Electrodeposition is an attractive tool for synthesizing energy storage materials - such as transition metal oxides (TMOs) - for batteries and capacitors. A key advantage of electrodeposition is that the material of interest is synthesized directly on a metal or carbon current collector promoting an intimate, low resistance contact between the deposited material and the current collector. But electrodeposition methods have limited reach if a soluble form of the metal ion does not exist. LixNb2O5 is one technologically important TMO that falls into this category. The electrophoretic deposition (EPD) process we have developed produces nanoporous, phase pure T-Nb2O5 films 38 nm to 144 nm in thickness. These films exhibit unusually high specific capacities, Csp (units: mAh/g). For example, films of 60 nm thickness produce Csp = 420 mAh/g at 5 A/g and 220 mAh/g at 50 A/g which is to be compared with a theoretical Faradaic capacity of 202 mAh/g.
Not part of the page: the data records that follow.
DFT results

Task: estimate the PBEsol result for ordered Hg₀.₅Zn₀.₅Se (#26).
Answer: volume 25.4 Å3/atom

Q: What does r2SCAN give for InTi (#11)?
A: The volume is 19.1 Å3/atom.

Q: What does HSE06 give for BFe₂ (#12)?
A: The magnetic moment per atom is 1.78 μB per atom.
Experimentally, BFe2 (I4/mcm) has a saturation moment per atom of 1.27 μB (extrapolated to 0 K).

Task: estimate the LDA+SOC result for InLiMg₂Se₄ (#8) (remark: doubtful: it includes the strain energy of another functional's geometry).
Answer: heat of formation -1.02 eV per atom

Task: estimate the MACE-MPA-0 (machine-learned potential) result for Mo2ZrN (Cmmm).
Answer: heat of formation -0.46 eV per atom

Task: estimate the HSE06+D3(BJ) result for SnTe (#63).
Answer: calculated bandgap energy 0.00 eV
Measurements on SnTe (rock salt, Fm-3m) find a band gap of 0.18 eV.

Task: estimate the r2SCAN result for BeZn2SeTe2 (Imm2).
Answer: average electronic part of the relative permittivity 7.132 and static refractive index n(0) averaged over directions 2.671

Q: What does PBEsol give for CrTa₅ (#12) (-2% [001] uniaxial strain)?
A: The volume is 16.5 Å3/atom.

Task: estimate the r2SCAN result for Ga₃PtTa₂ (#166).
Answer: density of states within about 0.2 eV of the Fermi energy 0.359 states/eV per atom

Q: What does PBEsol give for AsBiPSbTi₄ (#10) ((001)-plane biaxial strain: -1.5%)?
A: The density of states within about 0.2 eV of the Fermi energy is 0.648 states/eV per atom, the ΔE vs. the undeformed cell is 4.039 meV per atom and the direction-averaged in-plane stress σip (positive for tension) is -2.331 GPa.

Q: What does PBEsol give for Ag₂BaIn₂Mg (#164)?
A: The incompressibility is 48 GPa.

Q: What does HSE06 give for Ag₂HgS₂SnTe₂ (#5)?
A: The CBM effective mass is 0.08 m0.

Task: estimate the PBEsol result for ordered Mg₀.₂₅Cd₀.₂₅Hg₀.₂₅Zn₀.₂₅O (#8).
Answer: heat of formation -1.32 eV per atom

Task: estimate the PBEsol result for Au2S (Pn-3m) (at 2 GPa).
Answer: volume 23.4 Å3/atom
Experimentally, Au2S (Pn-3m) at ambient pressure has a volume of 21.09 Å³/atom (diffraction).

Task: estimate the BLYP result for AgSbSn₂ (#123).
Answer: heat of formation 0.26 eV per atom

Task: estimate the r2SCAN result for Pb2BO3Br (P321).
Answer: orientationally averaged effective hole mass (harmonic average) 1.105 m0

Q: What does PBEsol give for GeSi₃Sn₂ (#119) ((001)-plane biaxial strain: +3%) (remark: without LO-TO splitting)?
A: The ω_max(Γ) is 347 cm^-1.

Task: estimate the vdW-DF result for ScTaMo4 (F-43m) (remark: doubtful: it includes the strain energy of another functional's geometry).
Answer: heat of formation -0.02 eV per atom

Q: What does PET-OMat-S (machine-learned potential) give for ordered In₀.₂₅Ga₀.₂₅Al₀.₅P₀.₇₅Sb₀.₂₅ (#8)?
A: The incompressibility is 64 GPa.

Q: What does PBEsol give for IrPt₂V₃ (#12)?
A: The calculated bandgap energy is 0.00 eV.

Q: What does LDA (VWN) give for LiLuS₂ (#141)?
A: The orientationally averaged effective hole mass (harmonic average) is 0.514 m0.

Q: What does r2SCAN+D4+SOC give for Cu₂S₂SiTe₂Zn (#5) ((001)-plane biaxial strain: +0.75%)?
A: The calculated min. direct gap is 1.064 eV.

Task: estimate the optB88-vdW result for SeSn₃Te₂ (#155).
Answer: heat of formation -0.22 eV per atom

Q: What does PBEsol give for La₃N₂S (#164)?
A: The product of resistivity and electron mean free path in the ab plane is 20.09 10⁻¹⁶ Ω m², the c-axis resistivity scaling figure of merit (ρ0λ) is 110.9 10⁻¹⁶ Ω m², the VRH Poisson's ratio is 0.282, the longitudinal acoustic velocity (polycrystalline average) is 5.399 km/s, the vt (polycrystal) is 2.973 km/s and the Debye characteristic temperature from elastic data is 363.0 K.

Task: estimate the HSE06 result for ordered Cs₀.₇₅Rb₀.₂₅O (#5) (remark: doubtful: it includes the strain energy of another functional's geometry).
Answer: enthalpy of mixing ΔH_mix from the Cmce end members CsO and RbO 4.209 meV per atom

Q: What does HSE06+D3(BJ) give for BiI₄Sb₃Te₄ (#156)?
A: The heat of formation is -0.43 eV per atom.

Task: estimate the r2SCAN result for chalcopyrite GaAlAs2 (I-42d).
Answer: calculated bandgap energy 1.80 eV

Task: estimate the PBEsol result for Nb3Zn (Pm-3n).
Answer: cell length a 5.107 Å, calculated density 8.581 g/cm³ and mean NN distance 2.629 Å

Q: What does r2SCAN give for InPSi (#160)?
A: The volume is 23.7 Å3/atom.

Q: What does PET-OMat-S (machine-learned potential) give for Al₂CS (#115)?
A: The volume is 15.5 Å3/atom.

Task: estimate the PBEsol result for C₃Si₂Ti (#25).
Answer: Debye characteristic temperature from elastic data 748.2 K

Q: What does optPBE-vdW give for ordered Hf₀.₅Zr₀.₅S₁.₅Se₀.₅ (#8)?
A: The orientationally averaged effective hole mass (harmonic average) is 0.339 m0.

T-Nb2O5 films also produce impressive energy and power with specific energy from 770 - 486 Wh/kg, and specific power in the range from 9-90 kW/kg. It is important to add here that the accuracy of all of these mass-normalized metrics is insured by directly measuring the mass of these films using quartz crystal microbalance (QCM) gravimetry. Our investigation of T-Nb2O5 is still in its early stages, but the exceptional performance seen for these EPD T-Nb2O5 films is very encouraging. Our hypothesis is that EPD provides a general method for the synthesis of energy storage materials with signicant advantages relative to competing methods, including the ability to impart a controllable porosity and the ability to facilitate the enhancement of mechanical and electrical properties via compositing. In this presentation, I will discuss this EPD process and our recent investigations of the mechanisms of degradation operating in the T-Nb2O5 films prepared using this process. Gold@T-Nb2O5 core@shall nanowires can also be obtained by EPD and the properties of these systems for electrical energy storage will be compared with those of T-Nb2O5 films. Finally, the lithiation/potential-dependent electrical conductivity of solid (non core-shell) T-Nb2O5 nanowires prepared by has been measured for the first time, in-situ. These data, showing variations in electrical conductivity by three orders of magnitude with lithiation state, will also be discussed.